◆ Your objective
Only the lines of the data below from the one with "Task: estimate the HISS" through the one with "Answer: theoretical direct gap E_g,dir 4.788" are wanted. Repeat them exactly.

◆ Supplied data
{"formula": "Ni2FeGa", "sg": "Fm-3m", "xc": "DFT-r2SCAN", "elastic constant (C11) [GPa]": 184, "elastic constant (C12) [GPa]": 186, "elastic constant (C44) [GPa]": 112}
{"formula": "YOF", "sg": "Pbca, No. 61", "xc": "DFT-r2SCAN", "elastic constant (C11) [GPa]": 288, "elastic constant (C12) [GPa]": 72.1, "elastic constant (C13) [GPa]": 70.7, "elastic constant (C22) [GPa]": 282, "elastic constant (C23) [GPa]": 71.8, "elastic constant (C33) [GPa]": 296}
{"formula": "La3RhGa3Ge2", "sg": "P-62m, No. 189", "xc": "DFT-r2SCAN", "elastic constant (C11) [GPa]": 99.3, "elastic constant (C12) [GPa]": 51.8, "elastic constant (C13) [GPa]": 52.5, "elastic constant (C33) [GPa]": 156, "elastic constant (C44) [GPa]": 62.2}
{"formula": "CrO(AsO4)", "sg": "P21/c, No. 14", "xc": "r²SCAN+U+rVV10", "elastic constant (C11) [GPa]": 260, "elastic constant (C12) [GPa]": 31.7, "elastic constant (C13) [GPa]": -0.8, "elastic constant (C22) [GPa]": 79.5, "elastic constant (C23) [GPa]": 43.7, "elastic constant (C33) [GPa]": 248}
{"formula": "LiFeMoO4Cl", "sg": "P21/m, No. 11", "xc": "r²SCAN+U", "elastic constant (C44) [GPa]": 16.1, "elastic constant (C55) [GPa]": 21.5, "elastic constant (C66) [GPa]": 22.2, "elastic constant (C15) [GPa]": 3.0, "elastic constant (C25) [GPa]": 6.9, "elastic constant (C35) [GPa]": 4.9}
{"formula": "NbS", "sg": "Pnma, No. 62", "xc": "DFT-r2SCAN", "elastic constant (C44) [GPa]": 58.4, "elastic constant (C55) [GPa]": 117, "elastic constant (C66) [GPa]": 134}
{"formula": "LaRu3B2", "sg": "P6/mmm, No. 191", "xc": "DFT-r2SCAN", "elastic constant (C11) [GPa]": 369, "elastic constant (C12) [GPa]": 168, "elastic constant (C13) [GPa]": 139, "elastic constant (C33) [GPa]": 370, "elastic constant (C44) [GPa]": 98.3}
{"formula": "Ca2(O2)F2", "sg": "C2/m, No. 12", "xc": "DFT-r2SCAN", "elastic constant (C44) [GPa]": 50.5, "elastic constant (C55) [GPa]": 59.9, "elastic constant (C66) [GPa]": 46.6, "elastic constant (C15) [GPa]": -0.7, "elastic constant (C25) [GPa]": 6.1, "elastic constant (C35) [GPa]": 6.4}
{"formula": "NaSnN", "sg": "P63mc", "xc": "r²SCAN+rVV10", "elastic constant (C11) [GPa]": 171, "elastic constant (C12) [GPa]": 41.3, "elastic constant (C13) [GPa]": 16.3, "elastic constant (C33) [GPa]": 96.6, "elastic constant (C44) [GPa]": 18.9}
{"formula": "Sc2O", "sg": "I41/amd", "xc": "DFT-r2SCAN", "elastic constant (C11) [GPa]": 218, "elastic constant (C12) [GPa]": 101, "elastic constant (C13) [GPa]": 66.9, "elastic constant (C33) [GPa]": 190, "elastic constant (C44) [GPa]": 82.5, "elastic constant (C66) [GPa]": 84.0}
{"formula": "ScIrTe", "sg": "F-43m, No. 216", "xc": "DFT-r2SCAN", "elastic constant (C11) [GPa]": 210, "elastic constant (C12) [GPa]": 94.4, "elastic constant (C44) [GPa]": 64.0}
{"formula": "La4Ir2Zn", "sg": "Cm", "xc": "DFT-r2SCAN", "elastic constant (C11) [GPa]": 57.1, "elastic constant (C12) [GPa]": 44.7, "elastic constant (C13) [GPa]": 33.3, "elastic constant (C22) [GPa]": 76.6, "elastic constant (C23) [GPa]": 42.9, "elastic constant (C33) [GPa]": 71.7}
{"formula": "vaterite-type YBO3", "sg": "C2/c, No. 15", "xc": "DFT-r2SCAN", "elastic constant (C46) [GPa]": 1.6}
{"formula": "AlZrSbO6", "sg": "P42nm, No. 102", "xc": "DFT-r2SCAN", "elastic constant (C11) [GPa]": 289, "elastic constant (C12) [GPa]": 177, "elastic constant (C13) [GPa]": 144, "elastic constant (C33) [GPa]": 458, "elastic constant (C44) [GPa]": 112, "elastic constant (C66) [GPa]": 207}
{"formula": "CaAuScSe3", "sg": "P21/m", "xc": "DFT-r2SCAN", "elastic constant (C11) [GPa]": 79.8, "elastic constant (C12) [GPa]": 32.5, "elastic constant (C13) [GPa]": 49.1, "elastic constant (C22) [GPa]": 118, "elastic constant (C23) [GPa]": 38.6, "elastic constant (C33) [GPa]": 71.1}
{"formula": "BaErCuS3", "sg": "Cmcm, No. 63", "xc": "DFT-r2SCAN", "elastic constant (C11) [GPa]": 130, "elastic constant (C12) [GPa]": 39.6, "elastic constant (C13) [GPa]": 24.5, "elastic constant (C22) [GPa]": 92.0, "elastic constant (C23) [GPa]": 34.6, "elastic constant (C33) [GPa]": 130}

--

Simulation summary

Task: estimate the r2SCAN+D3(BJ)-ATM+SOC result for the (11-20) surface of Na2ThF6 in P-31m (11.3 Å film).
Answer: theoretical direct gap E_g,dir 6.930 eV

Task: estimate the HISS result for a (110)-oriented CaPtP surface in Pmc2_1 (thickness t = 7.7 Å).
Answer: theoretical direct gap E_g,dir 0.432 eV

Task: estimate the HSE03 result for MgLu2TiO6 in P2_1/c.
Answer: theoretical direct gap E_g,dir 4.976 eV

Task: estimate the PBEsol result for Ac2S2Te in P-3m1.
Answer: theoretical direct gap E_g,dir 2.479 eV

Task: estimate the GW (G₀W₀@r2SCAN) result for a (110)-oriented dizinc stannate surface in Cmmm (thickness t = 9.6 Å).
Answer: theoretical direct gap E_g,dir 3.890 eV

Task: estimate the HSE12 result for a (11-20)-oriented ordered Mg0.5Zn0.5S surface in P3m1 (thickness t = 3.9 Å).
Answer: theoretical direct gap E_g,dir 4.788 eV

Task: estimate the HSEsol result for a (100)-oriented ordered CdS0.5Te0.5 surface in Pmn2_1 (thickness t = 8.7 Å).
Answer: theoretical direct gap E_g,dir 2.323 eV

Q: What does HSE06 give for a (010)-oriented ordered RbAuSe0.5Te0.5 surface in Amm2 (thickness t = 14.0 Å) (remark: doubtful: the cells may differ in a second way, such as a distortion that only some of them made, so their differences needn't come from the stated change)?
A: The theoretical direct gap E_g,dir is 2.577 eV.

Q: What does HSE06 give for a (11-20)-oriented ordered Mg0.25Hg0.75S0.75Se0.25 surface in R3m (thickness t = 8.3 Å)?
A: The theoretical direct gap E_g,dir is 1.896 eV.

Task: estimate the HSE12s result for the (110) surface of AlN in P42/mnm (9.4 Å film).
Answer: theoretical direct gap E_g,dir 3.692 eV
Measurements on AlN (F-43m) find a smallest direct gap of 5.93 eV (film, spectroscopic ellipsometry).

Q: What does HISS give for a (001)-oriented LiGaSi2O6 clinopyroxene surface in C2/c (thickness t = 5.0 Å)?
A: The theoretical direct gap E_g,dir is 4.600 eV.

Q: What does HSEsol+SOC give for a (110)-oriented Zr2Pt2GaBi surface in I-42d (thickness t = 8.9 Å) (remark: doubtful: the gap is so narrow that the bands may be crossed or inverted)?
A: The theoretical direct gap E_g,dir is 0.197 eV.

◆ Solution to this task
Task: estimate the HISS result for a (110)-oriented CaPtP surface in Pmc2_1 (thickness t = 7.7 Å).
Answer: theoretical direct gap E_g,dir 0.432 eV

Task: estimate the HSE03 result for MgLu2TiO6 in P2_1/c.
Answer: theoretical direct gap E_g,dir 4.976 eV

Task: estimate the PBEsol result for Ac2S2Te in P-3m1.
Answer: theoretical direct gap E_g,dir 2.479 eV

Task: estimate the GW (G₀W₀@r2SCAN) result for a (110)-oriented dizinc stannate surface in Cmmm (thickness t = 9.6 Å).
Answer: theoretical direct gap E_g,dir 3.890 eV

Task: estimate the HSE12 result for a (11-20)-oriented ordered Mg0.5Zn0.5S surface in P3m1 (thickness t = 3.9 Å).
Answer: theoretical direct gap E_g,dir 4.788 eV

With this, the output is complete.